I read the two articles on a
national income growth model (called Solow model www.piketty.pse.ens.fr/files/Solow1956 ) and found some interesting things which I would explain
here. The Solow’s growth model emerged in 1956 which showed that higher the
rate at which a country saves the richer it will be and this relationship
becomes inverse when the population growth is considered for its impact on the
national income i.e. per capita (Solow, 1956),
this is due to the fact that a larger population would result in a smaller
portion of total National income. The article “A Contribution to the Empirics
of Economic Growth” has utilized the Solow model to improve the forecasts it
makes and provided a better and improved model with inclusion of the human
capital in it (N. Greofory Mankiw, MAy, 1992 http://links.jstor.org/sici?sici=0033-5533%28195602%2970%3A1%3C65%3AACTTTO%3E2.0.CO%3B2-M ). The implications of Mankiw’s article are very useful
because it describes the impact of human capital in the growth model which was
missing in the original Solow Growth model. The findings of Mankiw suggest that
the elasticity in per capita income to the change in physical capital under
this augmented model is comparable to the original Solow model which shows that
the definition of the physical capital by the textbook Solow model is very much
comprehensive and it doesn’t have externalities.

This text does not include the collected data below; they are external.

Crystal & Symmetry & System & Method & Remark & Result \\
\hline
AlFeRuTa & #216 & Mn dopant on a Fe site (MnFe), 1 in every 8 substituted & GGA-PBEsol & doubtful & net magnetic moment of the simulation cell (spin only) 0.333 μ_B; maximum local spin moment 0.217 μ_B \\
Ni2FeTaO6 & R3 & P substituting for O (site 1 of 2), 1 in 24 & GGA-PBEsol & - & net magnetic moment of the simulation cell (spin only) 17 μ_B; maximum local spin moment 3.671 μ_B \\
Ni₃ZrGe₂ & #194 & - & HSE06 & - & near-Fermi-level density of states (DOS, window half-width ≈ 0.4 eV) 0.447 states/eV per atom \\
Ni₃Co₈Fe & #162 & - & r²SCAN & - & average volume per atom 10.8 Å^3/atom \\
Cu₃Ag₂Pd₄ & #12 & neutral H in an interstitial position (Hᵢ), supercell size: 36 atoms & rev-vdW-DF2 & - & near-Fermi-level density of states (DOS, window half-width ≈ 0.4 eV) 0.482 states/eV per atom \\
Al₃InN₄ & #6 & - & LDA & - & calculated largest gap near E_F 2.276 eV; calculated gap between the highest occupied and lowest unoccupied levels 2.276 eV \\
YRu2GeSi & - & (100) film, about 8 Å thick, with Co for the outermost Ru & GGA-PBEsol & - & near-Fermi-level density of states (DOS, window half-width ≈ 0.2 eV) 0.720 states/eV per atom; spin polarisation in the vicinity of the Fermi level -14.31 %; maximum local spin moment 0.796 μ_B \\
Ba₂NaO₆I & #139 & F dopant on an O site (FO), 1 in every 18 substituted & GGA-PBEsol & doubtful & calculated largest gap near E_F 1.407 eV \\
Sn₃Hf₂S₉Se & #8 & - & PET-MAD-S 1.6+D3(BJ) (machine-learned potential) & - & Voigt–Reuss–Hill shear modulus 21.58 GPa; Young's modulus E in the Hill approximation 53.93 GPa; Poisson's ratio from the Hill-averaged bulk and shear moduli 0.250 \\
ZnCd₄S₄Se & #8 & neutral Se-on-Cd antisite (SeCd) (site 3 of 4), 30-atom cell, μ_i = μ_i(pure element) & GGA-PBEsol & - & formation energy E_f 2.78 eV \\
SnBa₆GeO₂ & #225 & - & AM05 & - & Voigt–Reuss–Hill shear modulus 27.57 GPa; Young's modulus E in the Hill approximation 67.46 GPa; highest Γ-point phonon frequency of the simulation cell 308.0 cm⁻¹; Poisson's ratio from the Hill-averaged bulk and shear moduli 0.224; polycrystalline longitudinal sound velocity 3.739 km s⁻¹; speed of sound (shear waves, polycrystal) 2.231 km s⁻¹ \\
SiN2 & Pa-3 & Ag substituting for Si, 1 in 16 & LDA & - & net magnetic moment of the simulation cell (spin only) 1 μ_B; maximum local spin moment 0.241 μ_B \\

Mankiw improved the Solow model
and displays the importance of human capital accumulation and claims that
difference in income levels of different countries is due to the difference in
education, savings and population growth in those countries. From these factors
the original Solow model missed out the human capital accumulation which was
found out to be very important in predicting the future income per capita of a
country. These findings can be used by the government authorities in
determining the direction of their government expenditure and taxation.
The contributions of Mankiw’s article towards the field of study are
immense and it adds to the previously established knowledge i.e. Solow Growth
Model and asserted that the human capital accumulation is also important in
explaining the elasticity in the income per capita level to human capital
accumulation which was a lacking point in the textbook Solow model. Moreover,
it also provided more accurate convergence period (35 years instead of 17
years) over which the different countries with similar population growth,
physical capital accumulation and education might converge in terms per capita
income in 35 years. The article has shortcomings besides these factors there
are also lot of contributors in the economy which have influence on the income
levels like; net exports, different tax systems, different political structures
and socio-cultural differences etc. Therefore, these differences can make it
hard to validate the results and suggestions of the Mankiw’s Solow growth model
in terms of the per capita predictions, convergence period and coefficient of
the elasticity between the income per capita and the physical and human
capitals.
1 comment:
Judy: 82/100 (for repetitive problems with definite articles, for capitalizing national inconsistently, tastes are evolving so I didn't take off for not italicizing "i.e.", for many run-on sentences).
Well, I'm primarily a macroeconomist, so I like to talk about this topic, but what does it have to do with managerial economics?
I'm not sure what Judy meant by " larger population would result in a smaller portion of total National income".
Yes, the Solow model found that growth could be increased with more saving, but the relationship is quite inelastic. So, it's not as important as people think it is.
Mankiw's inclusion of human capital is an improvement over Solow, but again the response to human capital is inelastic, so it's not as important as may people think.
Because these effects are inelastic, the implications for determining government spending and taxation are limited.
Mankiw's results do increase the time required for convergence. But it still isn't enough to explain the lack of convergence of some regions.
As to the list of other factors towards the end, the use of growth models like these have helped us more with deciding that isn't important for explaining growth differences, than explaining what is important. Currently, we're focused on what I call "low tech": differences in social and cultural institutions. It's difficult to measure this stuff, but it seems rather important for explaining growth differences.